Is there a way to find out the documents updated/written during a day to a solr index

208 views Asked by At

We have a product which acts as the source of reference data to various product teams within our organization. The data has been stored in a solr index we have exposed services to provide clients with access to this data.

Now we have a requirement to provide kind of an event-driven mechanism so that the clients get notified when something on the server side.

Though I know this is quite easy to implement with products such as Oracle coherence and solr is not the right product suited for this purpose. But now its not possible for us to go backwards and change the solution.

So, to achieve the requirement, somewhat, we have exposed a RESTFul service that returns all the documents in a particular index and client applications keep on hitting this resful service so that the get the full dataset in a certain number of iterations.

I know this is not the best way but we had limited options available as we didn't want another datastore just for this.

As an improvement to this approach, what we want that we expose another service which returns the inserts/updates/deleted done to the solr index during a particular time frame. something like /companyIndex/itr/15 which gives the modification done to the company index in last 15 mins. This will help clients in reducing a volume of data they'll be handling. Once a client takes the full dataset from the index, they can work with the incremental updates later on and in this way clients data set will be in sync with master data-set. Some lag will still be there but that is fine.

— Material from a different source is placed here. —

{"compound": "La2Fe13Si4", "space_group": "C2/m", "method": "GGA-PBE", "net magnetic moment μ [μB per atom]": 1.35}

Is there a way to achieve this using solr/lucene itself? Does solr maintains soem kind of audit trail which can be exposed?

Though we can keep such information with our data-loading layer, but we wanted to know if something available with solr can used?

Any suggestions/opinions?

1

There are 1 answers

1
MatsLindh On BEST ANSWER

There are several ways you can handle this. Lucene exposes information about commits in the IndexDeletionPolicy (see IndexCommits) which Solr uses to power its own Replication. You can probably hook into the replication yourself and retrieve the current version of the index and which files has changes in the meantime (see the HTTP API for replication).

If you want more details about each commit event, you'll have to dig a bit deeper, but I'm sure you can either hook directly into Lucene to observe the events yourself (in the same way the replication handler for Solr does) and then broadcast them through RabbitMQ or some other message queue to expose the information to several clients.

Hopefully that'll point you in the right direction!